| The task |
According to the text on vapor intrusion, why do petroleum hydrocarbons such as benzene and toluene cause VI problems less frequently?

VI is the migration of chemical vapors from a subsurface vapor source in soil or groundwater to indoor air. VI is one example of an exposure pathway - a means by which hazardous substances can move through the environment and come into contact with people. Other examples of exposure pathways include groundwater ingestion and direct contact with contaminated soils. Volatile chemicals, including chlorinated compounds such as trichloroethene (TCE) and tetrachloroethene (PCE), are often considered constituents of concern for VI. Petroleum hydrocarbons such as benzene, toluene, ethylbenzene, and xylenes can also cause VI problems, but this occurs less frequently because these compounds readily biodegrade in soil[3][4]. Some inorganic substances such as mercury also might volatilize from the subsurface into indoor air.

Vapor Sources in a Conceptual Site Model

A conceptual site model (CSM) is a simple description of the key processes at a site and is used to support characterizations, risk assessments, remediation planning, and implementation. In general, the CSM for VI consists of vapor sources, subsurface vapor migration potential, driving forces from the subsurface into buildings, and mixing of chemicals in indoor air[5]. A simplified VI CSM is as follows (Fig. 1):

Figure 1. Key elements of vapor intrusion pathways.

| Data |
Computed values

With WC, we obtain for NiPt<sub>3</sub>Si<sub>8</sub> (No. 221) ((110) in-plane biaxial strain of +2.4%) (remark: doubtful) a refractive index n (λ = 589 nm) of 3.546 and an optical extinction coefficient at a wavelength of 589 nm of 2.132.
With DFT (PBEsol), we obtain for MoIr (No. 166) (remark: doubtful: two programs disagree under PBEsol) a refractive index n (λ = 589 nm) of 4.117, an optical extinction coefficient at a wavelength of 589 nm of 5.072 and an optical extinction coefficient at a wavelength of 193 nm of 2.905.
With DFT (PBEsol), we obtain for ScSnIO<sub>6</sub> (No. 149) (remark: doubtful: two programs disagree under PBEsol) a refractive index n (λ = 589 nm) of 3.260, an optical extinction coefficient at a wavelength of 589 nm of 0.462, a refractive index n (λ = 193 nm) of 1.680 and an optical extinction coefficient at a wavelength of 193 nm of 1.889.
With DFT (PBEsol), we obtain for Al<sub>2</sub>Zr<sub>2</sub>TeSe (No. 99) ((110) in-plane biaxial strain of +2%) (remark: doubtful) a refractive index n (λ = 589 nm) of 2.758.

formula, symmetry, method, average DOS within approximately ±0.2 eV of the Fermi level [states/eV per atom]
Zr2PtSi2, Immm, r²SCAN, 0.509
BaMgAg2In, I-4m2, r2SCAN+SOC, 0.550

DFT results

[TASK] SiC2N4 (Pn-3m), +1.2% biaxial strain in the (111) plane: strong-absorption edge at α = 10 × 10⁴ cm⁻¹ = 5.666 eV, reflectance R at λ = 589 nm = 5.274 %, RI at 589 nm = 1.596, extinction coefficient k at 589 nm = 0.000, RI at 193 nm = 1.941, extinction coefficient k at 193 nm = 1.481
[HSE06] K2LiAgBr2Cl2 (Pmm2): strong-absorption edge at α = 10 × 10⁴ cm⁻¹ = 5.317 eV, reflectance R at λ = 589 nm = 7.722 %, RI at 589 nm = 1.770, extinction coefficient k at 589 nm = 0.000, RI at 193 nm = 2.105, extinction coefficient k at 193 nm = 0.247
[SOGGA11-X] HgCd7S6Se2 (P3m1): strong-absorption edge at α = 10 × 10⁴ cm⁻¹ = 3.919 eV, reflectance R at λ = 589 nm = 14.29 %, RI at 589 nm = 2.216, extinction coefficient k at 589 nm = 0.000, RI at 193 nm = 2.587, extinction coefficient k at 193 nm = 0.892
[PBEsol] gold aluminum titanium selenide (AuAlTiSe4) (I-4): strong-absorption edge at α = 10 × 10⁴ cm⁻¹ = 1.299 eV, reflectance R at λ = 589 nm = 38.37 %, RI at 589 nm = 3.296, extinction coefficient k at 589 nm = 1.714, RI at 193 nm = 1.932, extinction coefficient k at 193 nm = 1.535
[PBEsol] double perovskite Sr2AlTaO6, +0.5% biaxial strain in the (110) plane: strong-absorption edge at α = 10 × 10⁴ cm⁻¹ = 4.345 eV, reflectance R at λ = 589 nm = 14.88 %, RI at 589 nm = 2.256, extinction coefficient k at 589 nm = 0.000, RI at 193 nm = 2.002, extinction coefficient k at 193 nm = 0.659
[r2SCAN+D3(BJ)] trigonal Se (remark: doubtful: it relaxed to a cell whose proportions differ from the given one's by over 8%): strong-absorption edge at α = 10 × 10⁴ cm⁻¹ = 1.629 eV, reflectance R at λ = 589 nm = 34.57 %, RI at 589 nm = 3.758, extinction coefficient k at 589 nm = 0.581, RI at 193 nm = 1.670, extinction coefficient k at 193 nm = 1.159; vs measured: refractive index 2.737 (trigonal, class 32, single crystal, at 1150 nm, in the basal plane)
[rev-vdW-DF2] scandium niobium fluoride (ScNbF8) (Amm2): strong-absorption edge at α = 10 × 10⁴ cm⁻¹ = 4.986 eV, reflectance R at λ = 589 nm = 8.132 %, RI at 589 nm = 1.798, extinction coefficient k at 589 nm = 0.000, RI at 193 nm = 2.458, extinction coefficient k at 193 nm = 1.058
[HSE06] KAsN2 (Fd-3m): strong-absorption edge at α = 10 × 10⁴ cm⁻¹ = 4.153 eV, reflectance R at λ = 589 nm = 11.87 %, RI at 589 nm = 2.051, extinction coefficient k at 589 nm = 0.003, RI at 193 nm = 2.239, extinction coefficient k at 193 nm = 0.634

{"compound": "Fe2GaTa", "space_group": "Fm-3m", "system": "(110) face", "method": "DFT-r2SCAN", "surface energy σ [J/m2]": 2.16}
{"compound": "AuInTi6", "space_group": "Pm-3", "method": "DFT-r2SCAN", "volume per atom [Å3/atom]": 17.2}
{"compound": "zinc selenide", "system": "temperature: 300", "method": "DFT-HSE06", "largest eigenvalue of the κl tensor at 300 K (HSE06 + BTE) [W/(m·K)]": 19.20, "isotopically pure mean κL at 300 K (HSE06, BTE) [W/(m·K)]": 20.41, "τ_4ph⁻¹/τ_tot⁻¹ for heat-carrying phonons at T = 300 K (HSE06, Boltzmann equation) [%]": 16.0, "phonon MFP at 50% of cumulative κL at 300 K from the HSE06 Boltzmann transport equation [nm]": 103.6, "a-axis lattice thermal conductivity at 300 K (BTE, HSE06) [W/(m·K)]": 19.20, "lattice contribution to the thermal conductivity along b at 300 K (Boltzmann transport, HSE06 hybrid functional) [W/(m·K)]": 19.20, "expt.": "thermal conductivity = 0.19 W/(cm K), or 19 W/(m K) (300 K, lattice part)"}
{"compound": "In2AsTe4", "space_group": "R-3m", "method": "rVV10", "D_calc [g/cm³]": 6.12, "formation energy ΔEcp relative to the most competing phases [meV/atom]": 52, "DOS at the Fermi level [per eV per atom]": 0.34}
{"compound": "BaMgP2Zn", "space_group": "P3m1", "method": "r2SCANh", "computed E_gap [eV]": 1.68}
{"compound": "SbTe2Y3", "space_group": "Immm", "method": "r2SCAN+rVV10", "signed spin polarisation of the current (majority +, minority −) [%]": 0.00, "rms Fermi velocity [10⁵ m/s]": 7.22, "smallest unscreened plasma frequency for any polarisation direction [eV]": 4.32, "resistivity–mean free path product [10⁻¹⁶ Ω m²]": 16.8, "(ρλ)_min (best transport axis) [10⁻¹⁶ Ω m²]": 15.2, "ρλ along the worst axis [10⁻¹⁶ Ω m²]": 18.7}
{"compound": "AgAuGeSe3", "space_group": "Cc", "system": "temperature: 600, bands: hse06, carriers: electrons, doping: 19", "method": "strained cells' stresses (r2SCAN)", "P-wave modulus M as provided to AMSET [GPa]": 38}
{"compound": "C6Ca3Ga4", "space_group": "P6/mmm", "method": "DFT-r2SCAN", "formation energy from the elements [eV/atom]": -0.36}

DFT results

When an inhibitor layer of methanesulfonic acid (bound by MeSO3H → CH3SO3* + ½ H2) on Cu(111) (clean surface) (in-plane cell area 1.48 nm², areal density of 0.7 molecules/nm²) is calculated with r²SCAN+rVV10, the Φ is 4.27 eV.
We ran rev-vdW-DF2 on an adlayer of CH$_{3}$O on the Al-terminated (110) surface of Al$_{3}$Ti (in-plane cell area 1.4 nm²) (remark: the surface itself rearranges; may be far too high, as forms that rebuild the surface were set aside) and found that its eΦ at an adsorbate coverage of 12.9 per nm² is 2.52 eV and its Δq$_{Bader}$ per adsorbate (mean, negative for electron gain) at 12.9 nm⁻² is -0.91 e.
When an unsupported (111) film with a thickness of 3.07 nm, made of scandium trialuminide in Pm$\bar{3}$m, No. 221 (thickness of 13 atomic planes) is calculated with r²SCAN (remark: this method missed its lab check on elements' work functions), the work function Φ is 4.37 eV.
We ran rev-vdW-DF2 on P/t-MoSi$_{2}$(112) adlayer system with atomic P on the Si termination (in-plane cell area 1.24 nm²) and found that its eΦ at an adsorbate coverage of 0.8 per nm² is 4.62 eV, its Δq$_{Bader}$ per adsorbate (mean, negative for electron gain) at 0.8 nm⁻² is -1.05 e, its eΦ at an adsorbate coverage of 2.4 per nm² is 4.78 eV, its Δq$_{Bader}$ per adsorbate (mean, negative for electron gain) at 2.4 nm⁻² is -1.04 e, its eΦ at an adsorbate coverage of 4.8 per nm² is 4.82 eV and its Δq$_{Bader}$ per adsorbate (mean, negative for electron gain) at 4.8 nm⁻² is -0.89 e.
When one K atom on free-standing monolayer 1H-TaS2 with O in place of one S of the upper face (where it lands from above, in a periodic sheet of 48 atoms) is calculated with rev-vdW-DF2, the E$_{vac}$ − E$_{F}$ on the atom's side is 4.88 eV.
When a lone Al atom on a free-standing graphene membrane with a 21.8° tilt grain boundary consisting of pentagons and heptagons (as adsorbed, periodic sheet model with 96 atoms) is calculated with r²SCAN+rVV10, the E$_{vac}$ − E$_{F}$ on the atom's side is 4.16 eV.
We ran rev-vdW-DF2 on an adlayer of SiH on Rh(111) (1.01 nm² cell) and found that its eΦ at an adsorbate coverage of 1.0 per nm² is 5.24 eV, its Δq$_{Bader}$ per adsorbate (mean, negative for electron gain) at 1.0 nm⁻² is 0.89 e, its eΦ at an adsorbate coverage of 4.0 per nm² is 4.73 eV, its Δq$_{Bader}$ per adsorbate (mean, negative for electron gain) at 4.0 nm⁻² is 0.87 e, its eΦ at an adsorbate coverage of 6.0 per nm² is 4.46 eV and its Δq$_{Bader}$ per adsorbate (mean, negative for electron gain) at 6.0 nm⁻² is 0.86 e.
When an adlayer of Cp on Si-terminated Mo3Si(110) (2.03 nm² cell) is calculated with rev-vdW-DF2, the eΦ at an adsorbate coverage of 3.9 per nm² is 4.00 eV, the Δq$_{Bader}$ per adsorbate (mean, negative for electron gain) at 3.9 nm⁻² is -0.92 e, the eΦ at an adsorbate coverage of 4.4 per nm² is 4.21 eV, the Δq$_{Bader}$ per adsorbate (mean, negative for electron gain) at 4.4 nm⁻² is -0.76 e, the eΦ at an adsorbate coverage of 4.9 per nm² is 4.07 eV and the Δq$_{Bader}$ per adsorbate (mean, negative for electron gain) at 4.9 nm⁻² is -0.67 e.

Computed values

Task: estimate the r2SCAN+SOC result for a Ti atom occupying a Hf lattice site in Nb2HfP (Cmcm) (1 out of 6).
Answer: density of states within about 0.4 eV of the Fermi level 0.479 states/eV per atom

Task: estimate the MN12-SX result for ZnIn2Se4 (P-42m).
Answer: calculated widest gap near the Fermi level 1.524 eV and calculated gap between filled and empty levels 1.524 eV
In the lab, ZnIn2Se4 (I-4) shows a band gap of 1.82 eV.

Q: What does rMS-RPBEl give for a Re atom occupying a Mo lattice site in Ga2Mo2C (P63/mmc) (1 out of 16)?
A: The density of states within about 0.4 eV of the Fermi level is 0.398 states/eV per atom.

Q: What does r2SCAN+D3(BJ) give for Hf2Se3Te (P2/m)?
A: The lattice constant a is 6.579 Å, the lattice constant b is 3.795 Å and the lattice constant c is 12.88 Å.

DFT results

Q: What does r2SCAN+rVV10 give for Sc5Te2 (C2/m)?
A: The B_0 is 69 GPa.

Task: estimate the r²SCAN result for MnRuP (Pnma).
Answer: elastic shear modulus 93 GPa and E 238 GPa

Task: estimate the HSE06 result for PaTaO5 (C2/c).
Answer: theoretical energy gap 4.42 eV

Task: estimate the r²SCAN result for a neutral vacant oxygen site (Va_{O}) in pyrochlore-type lanthanum zirconate.
Answer: total magnetic moment change ΔM upon vacancy formation 0.00 Bohr magnetons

- orthorhombic HfPd6Cu5 [Cmmm, #65]: r2SCAN states at Fermi level with spin-orbit coupling 0.32 per eV per atom
- BaAu3As3 [Pm-3n]: r2SCAN+rVV10 states at Fermi level with spin-orbit coupling 0.32 per eV per atom
- orthorhombic Ti6CoIr5 [Cmmm, #65]: r2SCAN states at Fermi level with spin-orbit coupling 0.78 per eV per atom, cohesive energy with spin-orbit coupling 6.22 eV/atom
- orthorhombic Tb3Au3Ga8 [Immm, #71]: r2SCAN states at Fermi level with spin-orbit coupling 0.23 per eV per atom
- Ca2NiAu3Al4 [P-4m2]: r2SCAN states at Fermi level with spin-orbit coupling 0.47 per eV per atom
- monoclinic Ni2RhTe3 [P2_1/m, #11]: r2SCAN+rVV10 states at Fermi level with spin-orbit coupling 0.68 per eV per atom
- orthorhombic Ti6AgBi [Amm2, #38]: r2SCAN states at Fermi level with spin-orbit coupling 0.72 per eV per atom
- orthorhombic Ti5Ir6Zn [Immm, #71]: r2SCAN states at Fermi level with spin-orbit coupling 0.74 per eV per atom, cohesive energy with spin-orbit coupling 6.12 eV/atom
- half-Heusler HfIrAs: r2SCAN states at Fermi level with spin-orbit coupling 0.00 per eV per atom
- trigonal Ta3Fe8In [P3m1, #156]: r2SCAN states at Fermi level with spin-orbit coupling 0.65 per eV per atom
- Sc2MnIr3Si4 [P-4m2]: r2SCAN states at Fermi level with spin-orbit coupling 0.54 per eV per atom, cohesive energy with spin-orbit coupling 5.81 eV/atom
- trigonal AcPaNi2Si2 [P-3m1, #164]: r2SCAN states at Fermi level with spin-orbit coupling 0.32 per eV per atom
- tetragonal Hf2MnAu [P4/mmm, #123]: r2SCAN states at Fermi level with spin-orbit coupling 0.58 per eV per atom
- hexagonal Sc6VTe2 [P-62m, #189]: r2SCAN states at Fermi level with spin-orbit coupling 0.57 per eV per atom
- orthorhombic TaNb6Mo [Cmmm, #65]: r2SCAN states at Fermi level with spin-orbit coupling 1.17 per eV per atom
- tetragonal HfPt5Au2 [I4/mmm, #139]: r2SCAN states at Fermi level with spin-orbit coupling 0.57 per eV per atom
- orthorhombic Y2Ga3Sn [Pmm2, #25]: r2SCAN states at Fermi level with spin-orbit coupling 0.30 per eV per atom
- Y8Pt [P-62m]: r2SCAN states at Fermi level with spin-orbit coupling 1.16 per eV per atom, cohesive energy with spin-orbit coupling 4.49 eV/atom
- monoclinic PdPt5Se12 [C2/m, #12]: r2SCAN+rVV10 states at Fermi level with spin-orbit coupling 0.03 per eV per atom
- Rb4Pu3HfTe8 [R-3m]: r2SCAN+rVV10 states at Fermi level with spin-orbit coupling 0.93 per eV per atom
- hexagonal Hf5FeSn3 [P6_3/mcm, #193]: r2SCAN states at Fermi level with spin-orbit coupling 0.61 per eV per atom
- TiTe [I41md]: r2SCAN states at Fermi level with spin-orbit coupling 0.15 per eV per atom
- monoclinic Au4Sn [C2/m, #12]: r2SCAN states at Fermi level with spin-orbit coupling 0.28 per eV per atom
- ScPdAu6 [C2/m]: r2SCAN states at Fermi level with spin-orbit coupling 0.38 per eV per atom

{"formula": "beryllium-doped Hf0.5Zr0.5O2 in the polar Pca2_1 phase, Be on 3.12% of cation sites with compensating V_O on 1.56% of O sites", "case": "(111) film at 0% biaxial strain, one quasi-random Zr16Hf15BeO63 cell, single domain, axis 1 the long one and 3 along the polarization as counted from fluorite", "xc": "PBEsol", "remark": "not checked against measurements", "elastic stiffness C44 [GPa]": 80, "elastic stiffness C55 [GPa]": 76, "elastic stiffness C66 [GPa]": 110}
{"formula": "tetragonal (P42/nmc) HfO2 with Si on 12.5% of the cation sites, with the dopants filling adjacent cation planes in turn, normal to the polar phase's c axis", "case": "stress-free, Hf28Si4O64 cell", "xc": "LDA", "remark": "not checked against measurements; the tetragonal cell is distorted, and is tetragonal only on average; the atoms moved further after the cell was relaxed, which leaves some stress", "direction-averaged optical permittivity": 4.96}
{"formula": "HCN(ads) → CH(ads) + N(ads) on Si-terminated C54-phase TiSi2(111)", "xc": "r2SCAN+rVV10//rev-vdW-DF2", "remark": "the same calculation in rev-vdW-DF2 missed its lab check", "forward barrier E_a,fwd, referenced to the adsorbed reactant [eV]": 1.13, "transition-state energy relative to the gas-phase reactant [eV]": -0.55}
{"formula": "AlCl adsorbate on Ni(111)", "xc": "detailed balance with unit sticking on optB88-vdW//rev-vdW-DF2", "remark": "the same calculation in rev-vdW-DF2 missed its lab check on binding energies", "desorption rate constant at 200 °C, log10(k/s⁻¹)": -14.5, "desorption rate constant at 300 °C, log10(k/s⁻¹)": -9.3, "desorption rate constant at 400 °C, log10(k/s⁻¹)": -5.7}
{"formula": "Al2VBO6", "sg": "Pnma", "xc": "r2SCAN+U", "incompressibility [GPa]": 222}
{"formula": "Cs2AgLaCl6", "sg": "Fm-3m, No. 225", "xc": "r2SCAN", "incompressibility [GPa]": 26}
{"formula": "TiTa2VC4", "sg": "I4/mmm, No. 139", "xc": "r2SCAN", "incompressibility [GPa]": 300}
{"formula": "Ba2ZnAs2", "sg": "Ibam", "xc": "r2SCAN+rVV10", "incompressibility [GPa]": 43}
{"formula": "Mo3O8Cl2", "sg": "P1", "xc": "r2SCAN+rVV10", "incompressibility [GPa]": 34}
{"formula": "SrAlSi", "sg": "P-6m2", "xc": "r2SCAN", "incompressibility [GPa]": 56}
{"formula": "AcAl2Ge2", "sg": "P-3m1", "xc": "r2SCAN", "incompressibility [GPa]": 69}
{"formula": "GdPtGeH", "sg": "P-6m2", "xc": "r2SCAN", "incompressibility [GPa]": 132}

DFT results

Task: estimate the HSE06 result for BrCl4InK4 in Cm.
Answer: K4InBr5–K4InCl5 mixing energy (I4/m endmembers as reference) 3.683 meV/atom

Calculated properties

We ran rev-vdW-DF2 on AlMe2Cl adsorbed on θ-TaN(0001), with a full layer of NH in the places of the next N (coverage 1.12 per nm², intact) (remark: an idealized termination) and found that its shortest bond length between an Al atom of the adsorbate and an N atom of the surface is 2.01 Å.
We ran rev-vdW-DF2 on AlMeCl2 adsorbed on TiN(111), with a full layer of NH in the places of the next N (molecular adsorption, coverage 1.08 nm⁻²) (remark: an idealized termination) and found that its shortest bond length between an Al atom of the adsorbate and an N atom of the surface is 1.94 Å.
We ran r²SCAN+rVV10 on AlCl3 on a-Si3N4 with 4.3 F and 4.3 NH per nm² (molecular adsorption, coverage 0.86 nm⁻²) (remark: one small patch, and a learned potential made the glass; the surface is metastable, as it has a lower form) and found that its shortest bond length between an Al atom of the adsorbate and an N atom of the surface is 1.96 Å, its minimum H-bond length, surface N-H···Cl (H···acceptor distance) is 2.30 Å and its largest Δd(Al-Cl) on adsorption is 0.069 Å.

First-principles data

Formula  Space group  observed  Functional  Cell volume per atom [Å³ per atom]
rhombohedral BaTiO3  R3m  volume 12.85 Å³/atom (diffraction)  r²SCAN  13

compound	symmetry	system	method	mean atomic volume [Å³/atom]	measured
Ca4PSbO	Cmcm	Amm2 atomic arrangement with 78% mixed pairs	MACE-MPA-0 (machine-learned potential)	24.3	-
Li3AsO4	I4/mmm	-	PBEsol	8.3	-
Fe6PtNi	P4/mmm	biaxial ε_∥ = -0.75%, (110) plane	MACE-MPA-0 (machine-learned potential)	12.4	-
CsCl-type IrAl	-	-2% strain applied along the [111] axis	LDA	13.1	-
ZrHfSiN	R3m	-	PBEsol	15.0	-
Bi	C2/m	-	PBE	34.0	Bi (R-3m): volume 35.38 Å³/atom (diffraction)
La3Ni2B2N3	I4/mmm	biaxial ε_∥ = -1.2%, (001) plane	PBEsol	13.5	unstrained La3Ni2B2N3 (I4/mmm): volume 14.30 Å³/atom (diffraction)
Pb4Sn2Nb2O13	Imm2	-	MACE-MPA-0 (machine-learned potential)	15.0	-
ZrTiN2	R-3m	-	PBEsol	10.6	-
PdCu5	C2/m	biaxial ε_∥ = +1.6%, (010) plane	MEAM (force field)	12.3	-
PbCuH4	P4/mmm	-	PBEsol	9.6	-
β-Pt2Si	-	at a pressure of 5 GPa	r2SCAN	14.2	Pt2Si (I4/mmm) at ambient pressure: volume 15.49 Å³/atom (diffraction)
rock-salt ZrN	Fm-3m	+3% biaxial strain in the (110) plane	SevenNet-l3i5 (machine-learned potential)	12.7	unstrained ZrN (Fm-3m): volume 11.99 Å³/atom (diffraction)
Cs2ZnBr4	Pnma	+0.5% strain applied along the [010] axis	r2SCAN	38.7	unstrained Cs2ZnBr4 (Pnma): volume 38.24 Å³/atom (diffraction)
KScNb2O6	I-42m	-	PBE	12.5	-
rocksalt ZrC	-	-	revPBE	13.2	volume 12.98 Å³/atom (298 K, diffraction)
DFT results

r²SCAN+U+rVV10 gives triclinic Fe19Si12O48 (#2) a bulk modulus of 136 GPa.
DFT (r2SCAN) predicts that CaFe2O4-type NaTi2O4 has a bulk modulus of 158 GPa.
DFT (r2SCAN) gives tetragonal LiAgO (#139) a bulk modulus of 73 GPa.
DFT (r2SCAN) gives ilmenite-type lithium metaniobate a bulk modulus of 91 GPa. In experiments on LiNbO3 (R3c), the bulk modulus is 112 GPa.
DFT (r2SCAN) predicts that clinokurchatovite (CaMgB2O5) has a bulk modulus of 111 GPa.
DFT (r2SCAN) predicts that orthorhombic ScAsTe (#62) has a bulk modulus of 73 GPa.
DFT (r2SCAN) gives Ba2H3I (P-3m1) a bulk modulus of 29 GPa.
DFT (r2SCAN) predicts that orthorhombic titanium diphosphide (TiP2) (#62) has a bulk modulus of 137 GPa.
DFT results

According to MACE-MPA-0 (machine-learned potential), a neutral P vacancy (site 3 of 3) in Tc2P3 in C2/m (30-atom cell, P-rich) has a formation energy of 1.92 eV.

According to r2SCAN+rVV10+SOC, a neutral C vacancy (next to 3 Nb and 3 Ti) in Ta2Nb2TiC5 in R3m (40-atom cell, from the pure elements) (remark: doubtful: it includes the strain energy of another functional's geometry) has a formation energy of 0.94 eV.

First-principles data

interstitial Cl in a-InGaZnO4 cooled at a rate of 3 K ps⁻¹, at a site where it rests at charge -1 as a chloride ion, with Cl bonded to Ga at 2.47 Å, In at 2.55 Å, Zn at 2.75 Å, Fermi level at the conduction band minimum, against ½Cl2
functional: HSE06 (relaxed in HSE06)
remark: a learned potential made the glass; not checked against measurements; one site in one model; includes a lasting rearrangement of the glass
formation energy of the defect in the -1 charge state: -0.67 eV

Ru(Me-amd)(CO) adsorbed on Ru(0001) precovered with 9.8 O per nm², 1.02 nm² cell, Me-amd: N,N'-dimethylacetamidinate
functional: r²SCAN+rVV10//rev-vdW-DF2
remark: the same calculation in rev-vdW-DF2 missed its lab check on clean surfaces
E_form (ref. Ru(s), CH4(g), NH3(g), H2O(g), H2(g)): 6.59 eV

| Solution for this task |
These compounds readily biodegrade in soil.